I love that you're doing that because I'm all about, you know, as much as possible transparency and actually talking about real things, not just staying at the surface because that's what really matters, right? So I love that you are a voice out there who's doing that and getting people to open up and actually sharing and being so transparent. So thank you for that. And I, at this point, I would love to get into the Facebook ad side of things. Like I mentioned earlier, I can nerd out on that kind of stuff. I'm one of those people who I would say I'd more than dabbled, right? So I've run ad campaigns for clients and I've run ad campaigns for my own businesses and things like that. It's not the primary focus of what I do. And so I'm always really eager to learn what is working and what isn't. Let's start with, you know, for the people out there listening who are new to ads, or maybe they've tried running ads for their business and it was just a disaster. What advice would you give for starting paid ad campaigns?

---------------

§ WHAT THE TASK ASKS:
According to the conversation about Facebook ads, for whom has the speaker run ad campaigns?

---------------

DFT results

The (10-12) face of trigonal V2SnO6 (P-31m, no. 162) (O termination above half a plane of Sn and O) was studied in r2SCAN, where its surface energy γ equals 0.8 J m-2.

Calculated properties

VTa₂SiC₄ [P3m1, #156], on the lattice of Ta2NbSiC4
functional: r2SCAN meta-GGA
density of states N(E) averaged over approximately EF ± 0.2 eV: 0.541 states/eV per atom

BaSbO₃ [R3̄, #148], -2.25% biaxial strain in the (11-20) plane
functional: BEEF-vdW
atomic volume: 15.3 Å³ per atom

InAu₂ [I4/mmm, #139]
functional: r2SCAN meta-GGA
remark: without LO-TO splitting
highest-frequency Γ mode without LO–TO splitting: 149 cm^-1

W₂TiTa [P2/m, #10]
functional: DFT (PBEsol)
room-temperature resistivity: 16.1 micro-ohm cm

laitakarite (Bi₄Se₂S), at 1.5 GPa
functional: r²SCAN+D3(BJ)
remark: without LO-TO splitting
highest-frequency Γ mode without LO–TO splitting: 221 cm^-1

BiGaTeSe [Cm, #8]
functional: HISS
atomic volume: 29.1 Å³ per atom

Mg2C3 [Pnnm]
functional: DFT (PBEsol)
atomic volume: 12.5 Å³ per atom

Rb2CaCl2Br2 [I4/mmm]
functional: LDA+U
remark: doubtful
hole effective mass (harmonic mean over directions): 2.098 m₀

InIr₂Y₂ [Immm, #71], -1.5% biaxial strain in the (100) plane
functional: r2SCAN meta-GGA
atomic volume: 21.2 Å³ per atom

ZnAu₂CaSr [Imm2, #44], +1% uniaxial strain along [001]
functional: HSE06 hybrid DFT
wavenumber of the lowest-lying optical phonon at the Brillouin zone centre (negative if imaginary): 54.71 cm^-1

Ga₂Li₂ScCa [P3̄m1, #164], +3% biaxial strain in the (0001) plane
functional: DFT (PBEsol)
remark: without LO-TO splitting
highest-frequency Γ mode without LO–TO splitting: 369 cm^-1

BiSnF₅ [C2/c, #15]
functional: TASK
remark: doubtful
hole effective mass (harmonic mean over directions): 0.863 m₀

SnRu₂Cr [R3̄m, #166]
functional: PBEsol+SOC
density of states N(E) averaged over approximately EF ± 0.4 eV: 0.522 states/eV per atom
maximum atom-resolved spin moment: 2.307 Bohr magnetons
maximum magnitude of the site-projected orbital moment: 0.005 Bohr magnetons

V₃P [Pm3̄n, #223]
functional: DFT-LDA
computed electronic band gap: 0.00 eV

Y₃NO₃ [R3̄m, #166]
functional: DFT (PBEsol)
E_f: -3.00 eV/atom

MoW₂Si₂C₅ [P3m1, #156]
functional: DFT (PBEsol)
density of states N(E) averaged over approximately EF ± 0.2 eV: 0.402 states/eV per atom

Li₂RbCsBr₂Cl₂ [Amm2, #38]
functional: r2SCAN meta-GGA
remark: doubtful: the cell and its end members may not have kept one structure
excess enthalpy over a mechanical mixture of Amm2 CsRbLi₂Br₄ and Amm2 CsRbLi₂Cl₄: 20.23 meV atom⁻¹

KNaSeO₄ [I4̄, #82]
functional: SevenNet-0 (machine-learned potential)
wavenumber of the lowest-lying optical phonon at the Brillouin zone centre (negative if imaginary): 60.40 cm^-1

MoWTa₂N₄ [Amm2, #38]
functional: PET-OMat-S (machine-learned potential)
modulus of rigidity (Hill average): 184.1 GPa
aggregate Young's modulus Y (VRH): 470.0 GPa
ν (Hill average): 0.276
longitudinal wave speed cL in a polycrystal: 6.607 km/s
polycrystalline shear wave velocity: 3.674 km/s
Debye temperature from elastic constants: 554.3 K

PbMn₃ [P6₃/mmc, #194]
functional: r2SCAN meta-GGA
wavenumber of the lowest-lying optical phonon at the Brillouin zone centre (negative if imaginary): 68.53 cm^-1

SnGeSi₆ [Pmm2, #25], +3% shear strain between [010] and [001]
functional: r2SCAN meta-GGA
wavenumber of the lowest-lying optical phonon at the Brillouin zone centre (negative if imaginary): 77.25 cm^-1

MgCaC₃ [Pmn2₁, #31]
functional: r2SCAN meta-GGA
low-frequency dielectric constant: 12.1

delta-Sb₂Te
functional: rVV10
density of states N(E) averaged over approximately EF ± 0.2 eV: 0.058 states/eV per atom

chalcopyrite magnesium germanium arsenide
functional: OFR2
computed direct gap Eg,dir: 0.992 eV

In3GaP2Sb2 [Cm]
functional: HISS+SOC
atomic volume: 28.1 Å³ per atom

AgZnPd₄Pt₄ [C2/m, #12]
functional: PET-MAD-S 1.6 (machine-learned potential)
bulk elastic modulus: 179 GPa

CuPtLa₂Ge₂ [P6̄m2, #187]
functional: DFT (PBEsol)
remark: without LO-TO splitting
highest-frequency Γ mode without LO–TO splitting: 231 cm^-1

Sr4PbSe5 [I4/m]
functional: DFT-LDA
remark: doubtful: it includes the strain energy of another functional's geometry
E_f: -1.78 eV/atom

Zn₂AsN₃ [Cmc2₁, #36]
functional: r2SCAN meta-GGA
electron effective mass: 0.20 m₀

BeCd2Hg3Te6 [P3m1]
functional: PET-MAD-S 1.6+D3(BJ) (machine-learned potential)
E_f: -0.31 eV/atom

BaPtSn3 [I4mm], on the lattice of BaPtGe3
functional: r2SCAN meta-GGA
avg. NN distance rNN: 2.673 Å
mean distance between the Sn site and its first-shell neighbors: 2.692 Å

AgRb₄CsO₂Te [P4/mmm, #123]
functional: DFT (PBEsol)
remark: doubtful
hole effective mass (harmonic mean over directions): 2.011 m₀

---------------

§ RESPONSE BELOW:
For clients and for the speaker's own businesses.